Not everyone finds Christmas time to be a happy part of the year and in fact many aren’t all that thrilled about facing a new year either.  Haunting memories and traumatic experiences beat down the future for them.  Recent setbacks and crushing mistakes may give the new year a certain ring of doom to it; a foreboding pinned to it.  Perhaps this coming year is not exciting for you, it carries with it the same humdrum and disappointments previous years offered.  Not everyone looks forward to January 1 with anticipation and enthusiasm.  Some of us, and perhaps you do too, have a bit of dread as you await the coming year.  It is not crazy to feel that way.  You certainly aren’t alone if that is where you find yourself.

Many of us made big mistakes last year.  David from the Bible certainly is famous for several.  One that is rarely talked about is the time he decided to use his soldiers to count how many men he had who could serve in his army.  The commander of his forces was incredulous!  But Joab replied to the king, "May the Lord your God multiply the troops a hundred times over and may the eyes of my lord the king see it. But why does my lord the king want to do such a thing?" (2 Samuel 24:3 NIV) David would not back down and so for the next nine months Joab and his associates tramped all over Israel counting the men.  Altogether there were 1.3 million potential soldiers in the kingdom.  Something about his order to take the census though did not set well with David.  David was conscience-stricken after he had counted the fighting men, and he said to the Lord, "I have sinned greatly in what I have done. Now, O Lord, I beg you, take away the guilt of your servant. I have done a very foolish thing." (2 Samuel 24:10 NIV)

Somehow David realized that his demand to count the fighting men of Israel was a grievous offense to God and he was right.  Before David got up the next morning, the word of the Lord had come to Gad the prophet, David's seer:  "Go and tell David, 'This is what the Lord says: I am giving you three options. Choose one of them for me to carry out against you.'" (2 Samuel 24:11-12 NIV) The choices were not good.  So, Gad went to David and said to him, "Shall there come upon you three years of famine in your land? Or three months of fleeing from your enemies while they pursue you? Or three days of plague in your land? Now then, think it over and decide how I should answer the one who sent me." (2 Samuel 24:13 NIV) If it was me, I would have asked if there was a fourth option, but of course there wasn’t, and it would have been ridiculous of me to pose the question.  We cannot say for certain what about the census was so wrong; God after all ordered a number of them (pardon the pun) when the Israelites were making their way to the Promised Land.  It seems though that David was making the kingdom about himself and the ability it had to fend for itself rather than relying upon God and His power to save them.  Whatever the case, this was a huge mistake of David’s, publicly humiliating, and certainly he regretted it the rest of his life.

PROBLEM >>
According to the passage on David's census, how many potential soldiers were there altogether in the kingdom?

DATASET EXTRACT >>
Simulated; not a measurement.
{"formula": "CuMoC2O4NH5", "space_group": "P-1", "property": "band gap", "method": {"name": "HSE06, without phonons or spin–orbit coupling", "program": "dft", "known_error": "In our tests on nine magnetic oxides of copper, HSE06's gap was always wider than the measured one, by 1.4 eV on average."}, "notes": ["Whether the gap is direct is judged in the zone of the magnetic cell, which is twice as large as the crystal's primitive cell and folds its bands.", "Excitations within a partly filled d shell can absorb light far below this gap.", "The remaining notes are on the crystal's structure and ground state.", "r²SCAN binds monovalent Cu in oxides too weakly against divalent Cu and the metal, by about 0.1 eV for each Cu atom in our test against measurement. So it makes Cu₂O unstable against CuO and Cu, though the real one is stable.", "r²SCAN can choose the wrong magnetic order, or give one to a crystal that really has none."], "values": {"band_gap_eV": 3.64, "gap_type": "direct", "least_direct_gap_eV": 3.64, "sizes_of_the_largest_moments_within_atomic_spheres_μB": {"Cu": 0.73}}, "structure": {"cell": {"a": 5.589, "b": 6.809, "c": 9.21, "alpha": 100.68, "beta": 101.72, "gamma": 111.66}, "sites": [["N", "2i", 0.0539, 0.0123, 0.1629], ["H", "2i", 0.1103, 0.8849, 0.1636], ["H", "2i", 0.1968, 0.3165, 0.1155], ["H", "2i", 0.2772, 0.9334, 0.9318], ["H", "2i", 0.3603, 0.1943, 0.8979], ["H", "2i", 0.4477, 0.2281, 0.1833], ["Cu", "2i", 0.0642, 0.118, 0.3813], ["Mo", "2i", 0.1999, 0.6632, 0.3896], ["C", "2i", 0.2237, 0.0732, 0.9402], ["C", "2i", 0.2444, 0.1739, 0.1071], ["O", "2i", -0.0041, 0.6267, 0.6444], ["O", "2i", 0.0032, 0.8269, 0.4168], ["O", "2i", 0.2786, 0.6978, 0.2215], ["O", "2i", 0.5002, 0.761, 0.5374]], "relaxed_in": "r²SCAN", "starting_structure": "a measured one from the Crystallography Open Database"}, "ground_state": {"method": "r²SCAN", "program": "dft", "energy_above_hull_meV_per_atom": 150, "band_gap_eV": 1.58, "magnetic_order": "antiferromagnetic"}, "run_times": {"this_property": ["HSE06 single point with band energies (56 atoms, 12 k-points, bands at 6 k-points, spin-polarised): 78 s on 32 vCPUs (AMD EPYC)."]}}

OUTPUT >>
There were 1.3 million potential soldiers in the kingdom.